Search code examples
apache-flinkflink-streaming

Flink: Compute only at the end of a session window


I have an AggregateFunction which computes an average over a sequence of events in a WindowedStream.
The caveat here is that the average needs to be computed over event pairs which can arrive out of order (or not at all).

In other words, I need to sort the data before the computation because the sequence is important.

I can do this with getResult API but this function is called on every event in the window, which doesn't make sense performance wise. I could also do this with flink-cep, but I'd like to avoid it for the same reason.

Ideally, I'd like to only compute the average at the very end (where I can sort the data once), when the window is closed.

Is there some sort of handler for this?

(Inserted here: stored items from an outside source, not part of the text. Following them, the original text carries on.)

Relaxed structures: MgCu4Bi

The amount of Sn in MgCu4Bi was varied, by putting it in place of one Bi atom in cells of 48 and 24 atoms. In each cell the atoms and the lattice relaxed.

MgCu4Bi (F-43m), relaxed in BEEF-vdW (VASP):
{"group": "F-43m", "cell": {"a": 7.322}, "sites": [["Bi", "4d", 0.25, 0.25, 0.75], ["Cu", "16e", 0.1262, 0.1262, 0.3738], ["Mg", "4a", 0, 0, 0]]}

MgCu4Bi (F-43m), relaxed in r2SCAN+rVV10 (our DFT code):
{"group": "F-43m", "cell": {"a": 7.129}, "sites": [["Bi", "4d", 0.25, 0.25, 0.75], ["Cu", "16e", 0.1261, 0.1261, 0.3739], ["Mg", "4a", 0, 0, 0]]}

MgCu4Bi (F-43m), relaxed in HISS (our DFT code):
{"group": "F-43m", "cell": {"a": 7.23}, "sites": [["Bi", "4d", 0.25, 0.25, 0.75], ["Cu", "16e", 0.1262, 0.1262, 0.3738], ["Mg", "4a", 0, 0, 0]]}

MgCu4Bi (F-43m), relaxed in LDA (CP2K):
{"group": "F-43m", "cell": {"a": 7.09}, "sites": [["Bi", "4d", 0.25, 0.25, 0.75], ["Cu", "16e", 0.126, 0.126, 0.374], ["Mg", "4a", 0, 0, 0]]}

Sn substituting for Bi in MgCu4Bi (F-43m), 12.5% Sn, relaxed in r2SCAN (our DFT code):
{"group": "F-43m", "cell": {"a": 14.276}, "sites": [["Bi", "4b", 0, 0, 0.5], ["Bi", "24g", 0.0001, 0.25, 0.25], ["Cu", "16e", 0.1878, 0.1878, 0.8122], ["Cu", "16e", 0.1879, 0.1879, 0.3121], ["Cu", "48h", 0.0607, 0.0607, 0.8151], ["Cu", "48h", 0.0618, 0.0618, 0.3116], ["Mg", "16e", 0.1235, 0.1235, 0.1235], ["Mg", "16e", 0.1251, 0.1251, 0.6251], ["Sn", "4a", 0, 0, 0]]}

Sn substituting for Bi in MgCu4Bi (F-43m), 12.5% Sn, relaxed in PBEsol (our DFT code):
{"group": "F-43m", "cell": {"a": 14.211}, "sites": [["Bi", "4b", 0, 0, 0.5], ["Bi", "24g", 0.0002, 0.25, 0.25], ["Cu", "16e", 0.1877, 0.1877, 0.8123], ["Cu", "16e", 0.1879, 0.1879, 0.3121], ["Cu", "48h", 0.0609, 0.0609, 0.8149], ["Cu", "48h", 0.0619, 0.0619, 0.3117], ["Mg", "16e", 0.1235, 0.1235, 0.1235], ["Mg", "16e", 0.1252, 0.1252, 0.6252], ["Sn", "4a", 0, 0, 0]]}

Sn substituting for Bi in MgCu4Bi (F-43m), 12.5% Sn, relaxed in BEEF-vdW (VASP):
{"group": "F-43m", "cell": {"a": 14.595}, "sites": [["Bi", "4b", 0, 0, 0.5], ["Bi", "24g", 0.0001, 0.25, 0.25], ["Cu", "16e", 0.1878, 0.1878, 0.8122], ["Cu", "16e", 0.1879, 0.1879, 0.3121], ["Cu", "48h", 0.0607, 0.0607, 0.8147], ["Cu", "48h", 0.0618, 0.0618, 0.3115], ["Mg", "16e", 0.1235, 0.1235, 0.1235], ["Mg", "16e", 0.1252, 0.1252, 0.6252], ["Sn", "4a", 0, 0, 0]]}

Sn substituting for Bi in MgCu4Bi (F-43m), 12.5% Sn, relaxed in r2SCAN+rVV10 (our DFT code):
{"group": "F-43m", "cell": {"a": 14.213}, "sites": [["Bi", "4b", 0, 0, 0.5], ["Bi", "24g", 0.0001, 0.25, 0.25], ["Cu", "16e", 0.1877, 0.1877, 0.8123], ["Cu", "16e", 0.1879, 0.1879, 0.3121], ["Cu", "48h", 0.0607, 0.0607, 0.815], ["Cu", "48h", 0.0619, 0.0619, 0.3116], ["Mg", "16e", 0.1236, 0.1236, 0.1236], ["Mg", "16e", 0.1251, 0.1251, 0.6251], ["Sn", "4a", 0, 0, 0]]}

Sn substituting for Bi in MgCu4Bi (F-43m), 12.5% Sn, relaxed in HSE06 (our DFT code):
{"group": "F-43m", "cell": {"a": 14.426}, "sites": [["Bi", "4b", 0, 0, 0.5], ["Bi", "24g", 0, 0.25, 0.25], ["Cu", "16e", 0.1878, 0.1878, 0.8122], ["Cu", "16e", 0.1879, 0.1879, 0.3121], ["Cu", "48h", 0.0608, 0.0608, 0.8149], ["Cu", "48h", 0.0619, 0.0619, 0.3116], ["Mg", "16e", 0.1235, 0.1235, 0.1235], ["Mg", "16e", 0.1252, 0.1252, 0.6252], ["Sn", "4a", 0, 0, 0]]}

Sn substituting for Bi in MgCu4Bi (F-43m), 12.5% Sn, relaxed in LDA (CP2K):
{"group": "F-43m", "cell": {"a": 14.136}, "sites": [["Bi", "4b", 0, 0, 0.5], ["Bi", "24g", 0.0002, 0.25, 0.25], ["Cu", "16e", 0.1877, 0.1877, 0.8123], ["Cu", "16e", 0.1878, 0.1878, 0.3122], ["Cu", "48h", 0.0608, 0.0608, 0.8149], ["Cu", "48h", 0.0619, 0.0619, 0.3116], ["Mg", "16e", 0.1235, 0.1235, 0.1235], ["Mg", "16e", 0.1253, 0.1253, 0.6253], ["Sn", "4a", 0, 0, 0]]}

Sn substituting for Bi in MgCu4Bi (F-43m), 25% Sn, relaxed in r2SCAN (our DFT code):
{"group": "P-43m", "cell": {"a": 7.118}, "sites": [["Bi", "3d", 0, 0, 0.5], ["Cu", "4e", 0.1246, 0.1246, 0.1246], ["Cu", "12i", 0.1292, 0.3786, 0.3786], ["Mg", "4e", 0.253, 0.253, 0.747], ["Sn", "1b", 0.5, 0.5, 0.5]]}

Sn substituting for Bi in MgCu4Bi (F-43m), 25% Sn, relaxed in PBEsol (our DFT code):
{"group": "P-43m", "cell": {"a": 7.087}, "sites": [["Bi", "3d", 0, 0, 0.5], ["Cu", "4e", 0.1247, 0.1247, 0.1247], ["Cu", "12i", 0.1288, 0.3783, 0.3783], ["Mg", "4e", 0.253, 0.253, 0.747], ["Sn", "1b", 0.5, 0.5, 0.5]]}

Sn substituting for Bi in MgCu4Bi (F-43m), 25% Sn, relaxed in BEEF-vdW (VASP):
{"group": "P-43m", "cell": {"a": 7.277}, "sites": [["Bi", "3d", 0, 0, 0.5], ["Cu", "4e", 0.1247, 0.1247, 0.1247], ["Cu", "12i", 0.1286, 0.3785, 0.3785], ["Mg", "4e", 0.2532, 0.2532, 0.7468], ["Sn", "1b", 0.5, 0.5, 0.5]]}

Sn substituting for Bi in MgCu4Bi (F-43m), 25% Sn, relaxed in r2SCAN+rVV10 (our DFT code):
{"group": "P-43m", "cell": {"a": 7.087}, "sites": [["Bi", "3d", 0, 0, 0.5], ["Cu", "4e", 0.1246, 0.1246, 0.1246], ["Cu", "12i", 0.1291, 0.3785, 0.3785], ["Mg", "4e", 0.253, 0.253, 0.747], ["Sn", "1b", 0.5, 0.5, 0.5]]}

Sn substituting for Bi in MgCu4Bi (F-43m), 25% Sn, relaxed in HISS (our DFT code):
{"group": "P-43m", "cell": {"a": 7.179}, "sites": [["Bi", "3d", 0, 0, 0.5], ["Cu", "4e", 0.1246, 0.1246, 0.1246], ["Cu", "12i", 0.1291, 0.3785, 0.3785], ["Mg", "4e", 0.2532, 0.2532, 0.7468], ["Sn", "1b", 0.5, 0.5, 0.5]]}

Sn substituting for Bi in MgCu4Bi (F-43m), 25% Sn, relaxed in HSE06 (our DFT code):
{"group": "P-43m", "cell": {"a": 7.191}, "sites": [["Bi", "3d", 0, 0, 0.5], ["Cu", "4e", 0.1246, 0.1246, 0.1246], ["Cu", "12i", 0.129, 0.3785, 0.3785], ["Mg", "4e", 0.2531, 0.2531, 0.7469], ["Sn", "1b", 0.5, 0.5, 0.5]]}

Sn substituting for Bi in MgCu4Bi (F-43m), 25% Sn, relaxed in LDA (CP2K):
{"group": "P-43m", "cell": {"a": 7.049}, "sites": [["Bi", "3d", 0, 0, 0.5], ["Cu", "4e", 0.1248, 0.1248, 0.1248], ["Cu", "12i", 0.1289, 0.3783, 0.3783], ["Mg", "4e", 0.254, 0.254, 0.746], ["Sn", "1b", 0.5, 0.5, 0.5]]}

The closest thing I found was triggers, but there is no method for the closing of the window.

Thanks

Edit:
I ended up using ProcessWindowFunction with Incremental Aggregation

A ProcessWindowFunction can be combined with either a ReduceFunction, an AggregateFunction, or a FoldFunction to incrementally aggregate elements as they arrive in the window. When the window is closed, the ProcessWindowFunction will be provided with the aggregated result. This allows it to incrementally compute windows while having access to the additional window meta information of the ProcessWindowFunction.


Solution

  • Instead of an AggregateFunction, you can use a ProcessWindowFunction without incremental aggregation. This function will be called when the window is triggered, and will be passed an Iterable containing the window's contents, and a Collector you can use to emit results.

    When the ProcessWindowFunction is called you can sort the contents, and produce whatever output you want.